In fact, the Justice Department ruling served to ignite a fuse under Northrop. If the decision signaled that the company was too big to be acquired by a top-tier contractor, it also gave a green light for Northrop to continue to scale itself up with acquisitions. In 1999 Kresa, sensing the potential of unmanned aerial vehicles, paid $140 million in cash to buy Ryan Aeronautical, the San Diego unit of Allegheny Teledyne that was developing the Global Hawk.

Then in 2001 he made two major deals that turned Northrop into the nation’s largest shipbuilder -- although that was not his original intention. Still focused on acquiring electronics capabilities, Kresa agreed that April to shell out $5.2 billion in cash and stock to buy Litton Industries, mainly to pick up its defense electronics and information technology. “Ships came with it,” he says. But Kresa felt he had no choice but to double his bet on ships when General Dynamics Corp. made an all-cash offering for Newport News Shipbuilding, the Virginia builder of nuclear submarines and aircraft carriers. “General Dynamics was going to use this as an opportunity to essentially minimize us in the ship business,” says Kresa. “We either had to be in it big or we were going to be out. This deal was the only one that wasn’t planned in an orderly way.” In November, after its heavy lobbying had convinced Washington that a General Dynamics Newport News deal would be a merger-to-monopoly in nuclear-powered shipbuilding, Northrop paid $2.6 billion in cash and stock to buy Newport News.

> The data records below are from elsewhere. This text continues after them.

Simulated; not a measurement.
{"formula": "MgIn2SnAs4", "space_group": "I-42m", "property": "point defect", "of": {"defect": "interstitial H"}, "method": {"name": "r²SCAN+rVV10 supercell at one k-point, searched from several starting structures in PBEsol, corrected for its size, and set against HSE06's band edges", "program": "VASP 6.6.1, with our DFT code for the band edges and the permittivity, and pydefect 0.10.1 for the correction", "known_error": "Hydrogen's levels were 0.07 eV from measured ones on average in eight semiconductors; formation energies were 0.5 eV off for Schottky and Frenkel pairs, nearly all in halides, and a like calculation of neutral oxygen vacancies was 0.8 eV off."}, "notes": ["Charges from +1 to −1 were calculated, in a supercell of 48 atoms whose images lie 11.3 Å apart. There, at one mean-value k-point, away from Γ, VASP relaxed ten defect structures with PBEsol, and then, with r²SCAN+rVV10, the best at each charge that the defect held. A relaxation stops, often at its first step in the second functional, once it is predicted to gain under 4 meV more in the first or 8 meV in the second, and that gain is counted. One that runs out of steps may have up to 50 meV left. The size correction (after Kumagai and Oba) uses a static permittivity of 13.5 to 13.7 by axis.", "H₂ is taken as no richer than at 1000 K and 1 bar, and all else is at 0 K.", "Only its likeliest places were calculated, so a lower one may have been missed. Only the nearest neighbours are listed, so longer bonds may be left out."], "caution": "The crystal's structure or ground state is in some doubt; see the notes after the results.", "values": {"host_band_gap_eV": 0.92, "stable_charges": [1, 0], "transition_levels": [{"charges": "+1/0", "above_valence_band_eV": 0.91, "below_conduction_band_eV": 0.01, "kind": "shallow donor"}], "formation_energy_with_fermi_level_at_valence_band_top_eV": {"+1": 0.96, "0": 1.87, "-1": 2.92}, "formation_energy_with_fermi_level_in_mid_gap_eV": 1.42, "growth_for_these_energies": {"favours_the_defect": "most", "chemical_potentials_from_elements_at_0_K_eV": {"H": -0.71}, "in_equilibrium_with": ["H₂ gas at 1000 K and 1 bar"]}}, "structure": {"cell": {"a": 6.075, "c": 12.02}, "sites": [["Mg", "2a", 0, 0, 0], ["In", "4d", 0, 0.5, 0.25], ["Sn", "2b", 0, 0, 0.5], ["As", "8i", 0.2493, 0.2493, 0.1229]], "relaxed_in": "r²SCAN+rVV10", "starting_structure": "a calculated one, made by putting other elements into a structure from the Materials Project or the Crystallography Open Database and relaxing it with the learned potential PET-OMat"}, "ground_state": {"method": "r²SCAN+rVV10", "program": "our DFT code", "energy_above_hull_meV_per_atom": 0, "magnetic_order": "none"}, "notes_on_the_results": {"notes": ["Aligned by the mean electrostatic potential, HSE06's valence-band top lies 0.16 eV below r²SCAN+rVV10's, and its conduction-band bottom 0.13 eV above r²SCAN+rVV10's, whose gap is 0.63 eV with the supercell's settings. These values leave out spin–orbit coupling, which narrows the ground state's gap by 0.10 eV. Unless it is said below, a deep level stays put while those edges move, so its depth changes by that edge's shift.", "The level (+1/0) is shallow: no deeper state of its electron was found by a search that began in PBEsol, and a hydrogen-like model with a calculated band mass of 0.077 free-electron masses binds it by under 0.01 eV. No negative state was found to be stable in the gap (though the crossing (+1/−1) lies only 0.06 eV inside the conduction band).", "At a charge of +1, it has 1 As at 1.54 Å.", "At a charge of −1 it or the atoms near it can rearrange, but the best such structure that was found misses being stable by 0.13 eV where it comes nearest: it has 1 Mg at 2.04 Å and 2 In at 2.10 to 2.43 Å.", "The remaining notes are on the crystal's structure and ground state.", "At its size, the gap in r²SCAN+rVV10 is typically 20 to 40% too narrow, by our tests, and can be under half the real one."]}, "run_times": {"this_property": ["Our DFT code, r²SCAN single point, 2 runs (8 atoms): 7 s (75 k-points) and 7 s (200 k-points) on 4 vCPUs.", "Our DFT code, r²SCAN single point with band energies, 3 runs (8 atoms): from 8 s (5×5×5 k-mesh, bands at 3 k-points) to 20 s (5×5×5 k-mesh, bands at 70 k-points) on 4 vCPUs, summing to 36 s.", "Our DFT code, HSE06 single point (8 atoms, 75 k-points): 20 s on 16 vCPUs (AMD EPYC).", "Our DFT code, r²SCAN DFPT Γ-point phonons, permittivity and Born charges with their ground state (8 atoms, 200 k-points, further k-points of its own for the field's response): 6 s on one H100 GPU.", "pydefect, finite-size charge corrections, 10 runs: 2 s each on 4 vCPUs (AMD EPYC), summing to 20 s.", "Its runs, timed or not, include those on the perfect crystal, and any on an element, but not those behind its hull of competing phases."]}}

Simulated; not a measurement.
{"formula": "Ag2BeGeS4", "space_group": "I-4", "property": "point defect", "of": {"defect": "Ge on Be's site"}, "method": {"name": "HSE06 supercell at one k-point, with the atoms held where r²SCAN left them after a search in PBEsol, and corrected for its size", "program": "VASP 6.6.1, with our DFT code for the band gap and the permittivities, and pydefect 0.10.1 for the correction", "known_error": "This sort of defect wasn't checked systematically, but donors' levels deeper than 0.1 eV were 0.3 eV from measured ones on average, and anion vacancies' 0.5 eV."}, "notes": ["Charges from +2 to −2 were calculated, in a supercell of 48 atoms whose images lie 10.2 Å apart. There, at one mean-value k-point, away from Γ, VASP relaxed 16 defect structures with PBEsol, and then, with r²SCAN, the best at each charge that the defect held. A relaxation stops, often at its first step in the second functional, once it is predicted to gain under 4 meV more in the first or 8 meV in the second, and that gain is counted. One that runs out of steps may have up to 50 meV left. The size correction (after Kumagai and Oba) uses a static permittivity of 8.9 to 9.1 by axis.", "Only the nearest neighbours are listed, so longer bonds may be left out.", "The remaining notes are on the crystal's structure and ground state.", "r²SCAN puts Cu's and Ag's filled d levels too high, so such a compound's gap is typically 0.6 to 1.1 eV too narrow, and can close."], "caution": "Some of these results are doubtful; see the notes after them.", "values": {"host_band_gap_eV": 2.66, "stable_charges": [2, 0, -2], "further_charges_may_be_stable": true, "transition_levels": [{"charges": "+2/0", "above_valence_band_eV": 1.32, "below_conduction_band_eV": 1.34}, {"charges": "0/-2", "above_valence_band_eV": 2.65, "below_conduction_band_eV": 0.01}]}, "structure": {"cell": {"a": 5.67, "c": 9.837}, "sites": [["Ag", "2a", 0, 0, 0], ["Ag", "2c", 0, 0.5, 0.25], ["Be", "2b", 0, 0, 0.5], ["Ge", "2d", 0, 0.5, 0.75], ["S", "8g", 0.194, 0.2426, 0.6193]], "relaxed_in": "r²SCAN", "starting_structure": "a calculated one, made by putting other elements into a structure from the Materials Project or the Crystallography Open Database and relaxing it with the learned potential PET-OMat"}, "ground_state": {"method": "r²SCAN", "program": "our DFT code", "energy_above_hull_meV_per_atom": 0, "magnetic_order": "none"}, "notes_on_the_results": {"notes": ["VASP then ran HSE06 on five of the defect's structures and on the perfect cell, with the atoms held. Those are the states that were stable in r²SCAN or might become so, and the hybrid hasn't tested any other charge. The valence-band top is the perfect cell's highest level, moved by r²SCAN's step from its k-point to the true top, and the gap of 2.7 eV is HSE06's by our DFT code.", "As the Fermi level rises through the gap, the defect's charge goes from +2 to 0, then −2. (+2/0) lies 1.32 eV above the valence-band top and 1.34 eV below the conduction-band bottom. It takes more than one electron at once (negative U), and there the charge +1 lies 0.10 eV higher. (0/−2) lies 2.65 eV above the valence-band top and 0.01 eV below the conduction-band bottom. It takes more than one electron at once, but there the charge −1 lies 0.08 eV higher, so near that a negative U isn't shown.", "Counting from the valence-band top, the study from r²SCAN's energies, in the same gap, has (+2/0) at 1.24 eV; (0/−2) at 2.58 eV.", "At a charge of +2, it has 4 S at 2.23 Å, where Be had 4 S at 2.12 Å. At a charge of 0, it has 3 S at 2.41 Å and 2 Ag at 2.79 to 2.87 Å, where Be had 4 S at 2.12 Å (of which 1 S is now 3.38 Å away), and lies 1.4 Å off the site. At a charge of −2, it has 3 S at 2.21 to 2.52 Å and 1 Ag at 2.69 Å, where Be had 4 S at 2.12 Å (of which 1 S is now 3.65 Å away), and lies 1.7 Å off the site, and one S atom has moved 0.7 Å away from the defect's site.", "That near the conduction-band bottom, and at so high a charge, (0/−2) may not lie in the gap at all, given the error of the correction for the cell's size.", "HSE06 often makes so wide a gap too narrow, by a few tenths of an eV or, in the widest, by over 2 eV, so levels may lie further from one edge or both than is given, and one just inside the true gap may be missed."]}, "run_times": {"this_property": ["Our DFT code, r²SCAN single point (8 atoms, 4×4×4 k-mesh): 5 s on 4 vCPUs (AMD EPYC).", "Our DFT code, HSE06 single point with band energies (8 atoms, 4×4×4 k-mesh, bands at 2 k-points): 28 s on 16 vCPUs (AMD EPYC).", "Our DFT code, r²SCAN single point with band energies (8 atoms, 5×5×5 k-mesh, bands at 4 k-points): 7 s on 4 vCPUs (AMD EPYC).", "Our DFT code, r²SCAN DFPT Γ-point phonons, permittivity and Born charges with their ground state (8 atoms, 5×5×5 k-mesh, further k-points of its own for the field's response): 27 s on 16 vCPUs (AMD EPYC).", "pydefect, finite-size charge corrections, 20 runs: 2 to 3 s each on 4 vCPUs, summing to 43 s.", "Its runs, timed or not, include those on the perfect crystal, and the semilocal search for the defect's structures."]}}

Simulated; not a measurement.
{"formula": "CaZn2As2", "space_group": "P-3m1", "property": "point defect", "of": {"defect": "Zn vacancy"}, "method": {"name": "HSE06 supercell at one k-point, with the atoms held where r²SCAN left them after a search in PBEsol, and corrected for its size", "program": "VASP 6.6.1, with our DFT code for the band gap and the permittivities, and pydefect 0.10.1 for the correction", "known_error": "This sort of defect wasn't checked systematically, but donors' levels deeper than 0.1 eV were 0.3 eV from measured ones on average, and anion vacancies' 0.5 eV."}, "notes": ["Charges from +2 to −2 were calculated, in a supercell of 50 atoms whose images lie 10.0 Å apart. There, at one mean-value k-point, away from Γ, VASP relaxed 21 defect structures with PBEsol, and then, with r²SCAN, the best at each charge that the defect held. A relaxation stops, often at its first step in the second functional, once it is predicted to gain under 4 meV more in the first or 8 meV in the second, and that gain is counted. One that runs out of steps may have up to 50 meV left. The size correction (after Kumagai and Oba) uses a static permittivity of 18 to 21 by axis.", "At a charge of 0 or above, the vacancy's holes can bond the anions around it in many ways. So further starting structures brought those anions together, or moved one towards the empty site. The most promising new structures, if any, were also relaxed in r²SCAN, and count where it finds them clearly lower. A still lower one isn't ruled out.", "A shallow level's depth isn't the hybrid's own, since the model takes its mass and permittivity from the study in r²SCAN."], "caution": "Some of these results are doubtful; see the notes after them.", "values": {"host_band_gap_eV": 1.28, "stable_charges": [0, -1, -2], "transition_levels": [{"charges": "0/-1", "above_valence_band_eV": 0.01, "below_conduction_band_eV": 1.27, "kind": "shallow acceptor"}, {"charges": "-1/-2", "above_valence_band_eV": 0.06, "below_conduction_band_eV": 1.22, "kind": "shallow acceptor"}]}, "structure": {"cell": {"a": 4.146, "c": 6.99}, "sites": [["Ca", "1a", 0, 0, 0], ["Zn", "2d", "1/3", "2/3", 0.3691], ["As", "2d", "1/3", "2/3", 0.7404]], "relaxed_in": "r²SCAN", "starting_structure": "a measured one from the Crystallography Open Database"}, "ground_state": {"method": "r²SCAN", "program": "our DFT code", "energy_above_hull_meV_per_atom": 0, "magnetic_order": "none"}, "notes_on_the_results": {"notes": ["VASP then ran HSE06 on two of the defect's structures and on the perfect cell, with the atoms held. Those are the states that were stable in r²SCAN or might become so, and the hybrid hasn't tested any other charge. The valence-band top is the perfect cell's highest level, moved by r²SCAN's step from its k-point to the true top, and the gap of 1.3 eV is HSE06's by our DFT code.", "As the Fermi level rises through the gap, the defect's charge goes from 0 to −1, then −2. (0/−1) is shallow: no deeper state of its hole was found, and a hydrogen-like model with a calculated band mass of 0.39 free-electron masses binds it by roughly 0.015 eV. (−1/−2) is shallow: no deeper state of its hole was found, and a hydrogen-like model with a calculated band mass of 0.39 free-electron masses binds it by roughly 0.059 eV. No positive state was found to be stable in the gap.", "Counting from the valence-band top, the study from r²SCAN's energies, in the same gap, has (0/−1) shallow, about 0.015 eV from the valence-band top by a hydrogen-like model; (−1/−2) shallow, about 0.059 eV from the valence-band top by a hydrogen-like model.", "At a charge of −2, its 4 nearest As (at first 2.51 to 2.60 Å away) move about 0.05 Å outwards, and its 3 nearest Zn (at first 3.01 Å away) move about 0.2 Å inwards.", "In HSE06 some of the charge is in a band at a charge of −1, so that state is left out.", "These further numbers aren't settled. A state at a charge of −1 isn't counted, since some of the charge is in a band. If it is counted, then by HSE06's own states, at −1 and −2, (−1/−2) lies 0.12 eV above the valence-band top. The energy of so spread a hole depends on the cell. At its one k-point, the perfect crystal's highest filled level lies 0.35 eV below the valence-band top, and the hole gains up to 0.13 eV by exchange with itself.", "The remaining notes are on the crystal's structure and ground state.", "At its size, the gap in r²SCAN is typically 20 to 40% too narrow, by our tests, and can be under half the real one."]}, "run_times": {"this_property": ["Our DFT code, r²SCAN single point (5 atoms, 144 k-points): 6 s on 4 vCPUs (AMD EPYC).", "Our DFT code, HSE06 single point with band energies (5 atoms, 196 k-points, bands at 1 k-point): 22 s on 16 vCPUs (AMD EPYC).", "Our DFT code, r²SCAN single point with band energies (5 atoms, 240 k-points, bands at 4 k-points): 5 s on 4 vCPUs (AMD EPYC).", "Our DFT code, r²SCAN DFPT Γ-point phonons, permittivity and Born charges with their ground state (5 atoms, 243 k-points, 1,125-point k-mesh for the density and further k-points of its own for the field's response): 39 s on 16 vCPUs (AMD EPYC).", "pydefect, finite-size charge corrections, 19 runs: 2 to 3 s each on 4 vCPUs, summing to 44 s.", "Its runs, timed or not, include those on the perfect crystal, and the semilocal search for the defect's structures."]}}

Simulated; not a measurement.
{"formula": "EuWO4", "space_group": "I4_1/a", "property": "relaxed structure and ground state", "method": {"name": "PBE+D3", "program": "dft", "in_general": "The crystal is relaxed with density functional theory in a plane-wave PAW code, using PBE+D3, with spin. That is PBE, a GGA functional, with the D3(BJ) correction for dispersion forces. DFT starts from a learned potential's guess (PET-MAD or PET-OMat) where that lies near the starting structure, and from the starting structure too where the guess goes far. A few collinear magnetic orders are tried wherever a moment survives, and the relaxation keeps the starting symmetry unless such an order lowers it. All this is at 0 K, for perfectly ordered crystals, without zero-point energy, spin–orbit coupling or a Hubbard U."}, "caution": "Some of these results are doubtful; see the notes after them.", "values": {"volume_Å3_per_atom": 14.13, "density_g_per_cm3": 7.83, "formation_energy_eV_per_atom": -2.678, "band_gap_eV": 0.16, "least_direct_gap_eV": 0.16, "magnetic_order": "ferromagnetic", "net_spin_moment_μB_per_formula_unit": 7.0, "largest_atomic_spin_moment_μB": 6.59}, "structure": {"origin_choice": 2, "cell": {"a": 5.377, "c": 11.733}, "sites": [["Eu", "4a", 0, 0.25, 0.125], ["W", "4b", 0, 0.25, 0.625], ["O", "16f", 0.1487, 0.0096, 0.7087]], "relaxed_in": "PBE+D3", "starting_structure": "a calculated one from the Open Quantum Materials Database", "before_relaxation": {"space_group": "I4_1/a", "origin_choice": 2, "cell": {"a": 5.283, "c": 11.446}, "sites": [["Eu", "4a", 0, 0.25, 0.125], ["W", "4b", 0, 0.25, 0.625], ["O", "16f", 0.154, 0.0097, 0.7117]]}}, "notes_on_the_results": {"notes": ["Relaxed EuWO₄: space group I4_1/a, 12 atoms in the primitive cell, 14.13 Å³ per atom, 7.83 g/cm³", "Neighbours: Eu has 8 O (4 at 2.53 and 4 at 2.55 Å) [EuO₈ triangular dodecahedron]. W has 4 O at 1.81 Å [WO₄ tetrahedron, angles 107 to 114°]. O has 1 W at 1.81 Å and 2 Eu at 2.53 and 2.55 Å. The shortest Eu–W distance is 3.80 Å, Eu–Eu 3.98 Å and W–W 3.98 Å.", "Formation energy: −2.678 eV per atom, from bcc Eu (space group Im-3m, antiferromagnetic in PBE+D3), bcc W (space group Im-3m) and O₂ molecules.", "D3's coefficients for W aren't steady in this crystal. As its lengths go from 85% to 102%, their change moves D3's energy by 21 meV per atom, by the program s-dftd3. In our tests of HSE06+D3, crystals in which it moved by over 8 meV per atom typically came out 2% larger in volume than in r²SCAN+rVV10, and others 3% smaller. So this cell and its energy may be false.", "Magnetism: ferromagnetic, with a net moment of 7.00 μB per formula unit (μ₀M = 0.962 T). The moments within atomic spheres, whose radii are about 0.4 of each atom's shortest bond and so grow with it, are Eu 6.59, W 0.08 μB.", "This is the lowest state found from seven collinear starts. On the structure relaxed from parallel spins, rougher runs with fewer k-points give the states these energies in meV per Eu, by the share of Eu–Eu pairs that are opposed: parallel, 0; half at 3.98 Å and none at 5.38 Å, +2.7; half at 3.98 Å and all at 5.38 Å, +3.3; 1/4 at 3.98 Å and half at 5.38 Å, +3.4; all at 3.98 Å and none at 5.38 Å, +3.6. With the full k-points, and relaxed only where that promised a gain, the best other state lies 2.7 meV per Eu higher. The list leaves out further states, from +3.4 up.", "Band gap (PBE+D3): 0.16 eV, direct, at Γ. Both edges belong to the majority spin. The valence bands are as high at the zone-boundary point k = (0.5, 0.5, 0), to within 0.01 eV. But PBE puts europium's filled 4f states too high, so the real gap may be much wider. Here k is in the reciprocal axes of the conventional cell."], "on_the_method": {"caveats": ["The valence bands are as high at the zone-boundary point k = (0.5, 0.5, 0), to within 0.01 eV. But PBE puts europium's filled 4f states too high, so the real gap may be much wider.", "D3's coefficients for W aren't steady in this crystal. As its lengths go from 85% to 102%, their change moves D3's energy by 21 meV per atom, by the program s-dftd3. In our tests of HSE06+D3, crystals in which it moved by over 8 meV per atom typically came out 2% larger in volume than in r²SCAN+rVV10, and others 3% smaller. So this cell and its energy may be false.", "D3's coefficients change steeply with this crystal's size, which may have given it a false cell, energy, modulus or magnetic order."]}}, "run_times": {"this_calculation": ["The learned potential PET-OMat, first guess at the structure, which DFT may not use (12 atoms): 13 s on 4 vCPUs (AMD EPYC).", "PBE+D3 single point, 6 runs (12 atoms, spin-polarised): from 11 s (128 k-points, light settings) to 29 s (256 k-points) on 4 vCPUs, summing to 2.0 min.", "PBE+D3 single point, 7 runs (spin-polarised): from 7 s (24 atoms, 64 k-points, light settings) to 80 s (48 atoms, 64 k-points) on 16 vCPUs, summing to 3.2 min.", "PBE+D3 relaxation (12 atoms, 128 k-points, spin-polarised, 6 steps): 13 s on 16 vCPUs (AMD EPYC).", "PBE+D3 single point with band energies (12 atoms, 256 k-points, bands at 126 k-points, spin-polarised): 13 s on 16 vCPUs (AMD EPYC).", "PBE+D3 single point with band energies (12 atoms, 256 k-points, bands at 9 k-points, spin-polarised): 48 s on 4 vCPUs (Intel Xeon).", "s-dftd3, D3 dispersion energies at several volumes (12 atoms): 1 s on 4 vCPUs (AMD EPYC).", "Together these used 70 vCPU-minutes."]}}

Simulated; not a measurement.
{"formula": "Tl2Mn2SnS6", "space_group": "C2/m", "property": "relaxed structure and formation energy", "method": {"name": "r²SCAN", "program": "our DFT code", "known_error": "On magnetic metals in our tests, it missed measured formation enthalpies by 0.08 eV per atom and volumes by 2% on average. Its competing phases and elements may have used any of our builds. Put on one zero, their energies agreed within 0.13 meV per atom in nine of ten, but about one magnetic run in fifty ended in another state."}, "notes": ["A learned potential took the relaxation's first steps, and DFT finished it. No distortion of lower symmetry was looked for, except any that an order of spins or orbitals brings, so the crystal may be unstable against one.", "The values with spin–orbit coupling rest on a further run, with no atom moved and the spins started along c. All the others leave it out. In our tests on six compounds, our DFT code and VASP differed by 0.01 eV per atom on average in the coupling's effect on the formation energy.", "The hull is built from a list of measured and predicted phases of these elements, in the same method. Most of those were relaxed by a learned potential and then loosely by DFT, which in a few left the potential's cell as it was.", "In our tests the cohesive energies of 22 transition metals missed by 0.4 eV per atom on average, and a compound carries its elements' errors in proportion.", "Without spin–orbit coupling, which lowers free atoms of Tl, Pb, Bi and Po, the cohesive energy is too high.", "The states at the Fermi level are averaged over about 0.1 eV.", "A label such as S1 counts that element's sites, in the structure's order.", "Our list of phases has no other structure of this formula, so none was compared.", "Without a U, r²SCAN can turn an insulating sulfide or selenide with moments into a metal, as r²SCAN did GaV₄S₈ in our tests, though most such metals had no gap in HSE06 either.", "r²SCAN can give a metal moments that are too large, or that the real one lacks, and can choose the wrong order."], "values": {"formation_energy_eV_per_atom": -0.669, "energy_above_hull_meV_per_atom": 27, "cohesive_energy_eV_per_atom": 3.54, "band_gap_eV": 0.0, "states_at_fermi_level_per_eV_per_atom": 0.35, "unenhanced_sommerfeld_coefficient_mJ_per_K2_per_mol_of_atoms": 0.81, "density_g_per_cm3": 5.35, "volume_Å3_per_atom": 23.42, "magnetic_order": "ferromagnetic", "kind_of_order_is_decided_in_this_method": true, "net_moment_μB_per_formula_unit": 8.0, "formation_energy_with_spin_orbit_eV_per_atom": -0.642, "band_gap_with_spin_orbit_eV": 0.0, "states_at_fermi_level_with_spin_orbit_per_eV_per_atom": 0.34, "dimensions_of_bonding": 3, "is_polar": false, "nearest_neighbours_Å": {"Mn–S": 2.44, "Sn–S": 2.54, "Tl–S": 3.16}, "neighbours": {"Tl": "6 S (2 at 3.16, 2 at 3.18 and 2 at 3.20 Å) and 3 Tl (1 at 3.58 and 2 at 3.66 Å)", "Mn": "6 S (2 at 2.44, 2 at 2.50 and 2 at 2.51 Å) [MnS₆ octahedron, angles 85 to 93°]", "Sn": "6 S (2 at 2.54 and 4 at 2.57 Å) [SnS₆ octahedron, angles 86 to 94°]", "S1": "2 Mn at 2.51 Å, 1 Sn at 2.54 Å and 2 Tl at 3.20 Å", "S2": "2 Mn at 2.44 and 2.50 Å, 1 Sn at 2.57 Å and 2 Tl at 3.16 and 3.18 Å"}, "shortest_distances_of_other_pairs_Å": {"Mn–Mn": 3.61, "Mn–Sn": 3.63}, "lowest_mixture_of_other_formulas": [{"formula": "Tl2SnS3", "space_group": "Pnma", "share_of_atoms": 0.545, "formation_energy_eV_per_atom": -0.513, "structure_is_from": "our own calculations"}, {"formula": "MnS2", "space_group": "P-3m1", "share_of_atoms": 0.273, "formation_energy_eV_per_atom": -0.782, "structure_is_by_analogy": true}, {"formula": "MnS", "space_group": "F-43m", "share_of_atoms": 0.182, "formation_energy_eV_per_atom": -1.12, "structure_is_from": "the Materials Project"}], "energy_above_that_mixture_meV_per_atom": 27}, "structure": {"cell": {"a": 6.243, "b": 10.978, "c": 7.759, "beta": 104.38}, "sites": [["Tl", "4g", 0, 0.1631, 0], ["Mn", "4h", 0, 0.3321, 0.5], ["Sn", "2c", 0, 0, 0.5], ["S", "4i", 0.285, 0, 0.3157], ["S", "8j", 0.2332, 0.1709, 0.6821]], "relaxed_in": "r²SCAN", "before_relaxation": {"source": "a calculated one from the Alexandria database", "space_group": "C2/m", "cell": {"a": 6.29, "b": 10.91, "c": 7.705, "beta": 103.9}, "sites": [["Tl", "4g", 0, 0.1593, 0], ["Mn", "4h", 0, 0.3331, 0.5], ["Sn", "2c", 0, 0, 0.5], ["S", "4i", 0.3141, 0, 0.3236], ["S", "8j", 0.2325, 0.1825, 0.678]]}}, "notes_on_the_results": {"notes": ["Through its 6 S, Tl shares edges with 3 Tl, 4 Mn and 2 Sn, and corners with 4 Mn and 2 Sn. Through its 6 S, Mn shares edges with 4 Tl, 3 Mn and 3 Sn, and corners with 4 Tl. Through its 6 S, Sn shares edges with 4 Tl and 6 Mn, and corners with 4 Tl.", "The formation energy is relative to hcp Tl, antiferromagnetic δ-Mn (lower in r²SCAN than its usual form), grey Sn and orthorhombic S₈.", "The Tl₂SnS₃ in the mixture lies 11 meV per atom below a measured form, which is in space group C2/m (COD 1540278).", "The MnS in the mixture lies 45 meV per atom below its usual form, which is in space group Fm-3m (COD 9008675)."]}, "run_times": {"relaxation_and_ground_state": ["The learned potential PET-OMat, first guess at the structure, which DFT may not use (11 atoms): 9 s on 4 vCPUs (AMD EPYC).", "Our DFT code, r²SCAN single point (11 atoms, 45 k-points, spin-polarised): 18 s on 4 vCPUs (Intel Xeon).", "Our DFT code, r²SCAN single point, 15 runs (spin-polarised, light settings): from 9 s (11 atoms, 120 k-points) to 29 s (44 atoms, 36 k-points) on 16 vCPUs (Intel Xeon), summing to 4.3 min.", "Our DFT code, r²SCAN relaxation, 7 runs (spin-polarised): from 39 s (11 atoms, 480 k-points, 2 steps) to 3.6 min (44 atoms, 120 k-points, 5 steps) on 16 vCPUs (Intel Xeon), summing to 9.2 min.", "Our DFT code, r²SCAN single point with band energies, 3 runs (11 atoms, 480 k-points, spin-polarised): from 33 s (bands at 17 k-points) to 93 s (bands at 272 k-points) on 16 vCPUs (Intel Xeon), summing to 2.8 min.", "Our DFT code, r²SCAN single point with density of states (11 atoms, 81 k-points, 648-point k-mesh for the density of states, spin-polarised): 19 s on 16 vCPUs (Intel Xeon).", "Our DFT code, r²SCAN+SOC single point with density of states (11 atoms, 81 k-points, 648-point k-mesh for the density of states): 86 s on 16 vCPUs (Intel Xeon).", "Together these used 4.8 vCPU-hours."]}}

In what is likely his swan song, Kresa bid for TRW in early 2002. The opportunity arose on February 19 when TRW’s CEO, David Cote, unexpectedly bolted to take the top job at Honeywell International. Just two days later Kresa, who had long dreamed of merging the electronics assets of Northrop, Litton and TRW, settled on a bold strategy to land the company: He launched an unsolicited tender offer, worth $47 a share, for all of TRW’s assets -- including its auto-parts business, which made up about $10 billion of the company’s $16 billion total sales in 2001 -- betting that no aerospace bidder would take on the heavily indebted auto division.

Kresa had an ace up his sleeve when he made his audacious bid. His No. 2, Sugar, had worked at TRW for nearly 20 years. He coached Kresa on valuation and negotiation strategy.

After Northrop raised its bid to $53 on April 14, TRW said it would open its books to other suitors, effectively putting the company in play. Its nonexecutive chairman, Philip Odeen, cleverly outlined a competing “value enhancement plan” that envisioned selling or spinning off TRW’s main businesses -- auto parts, aeronautics and defense -- in pieces. But executing the plan, which required selling the assets in a prescribed sequence into a weak market, was harder than TRW let on. After Northrop’s rivals BAE Systems, General Dynamics and Raytheon Co. bid only for TRW’s defense assets, as Kresa had hoped, TRW entered into de facto exclusive talks with Northrop that concluded in New York on June 30 with a $60-per-share all-stock deal valued at $11.8 billion, including $4 billion in assumed debt.

Last June Goodrich Corp. agreed to buy TRW’s commercial aeronautics business, which makes engine controls and electrical components, for $1.5 billion, a deal that closed on October 2. Northrop is also planning to sell its components business next year. Kresa has been negotiating jointly with Carlyle Group and Blackstone Group to sell TRW’s auto-parts business. Sources close to the deal say that Northrop will likely get $4.5 billion and off-load $2.8 billion in TRW debt. Sugar says that Northrop, which now has a debt-to-capital ratio of some 36 percent, will be able to pay off the debt over the next four to five years -- barring any more major acquisitions -- in large part because of the huge cash flows from shipbuilding.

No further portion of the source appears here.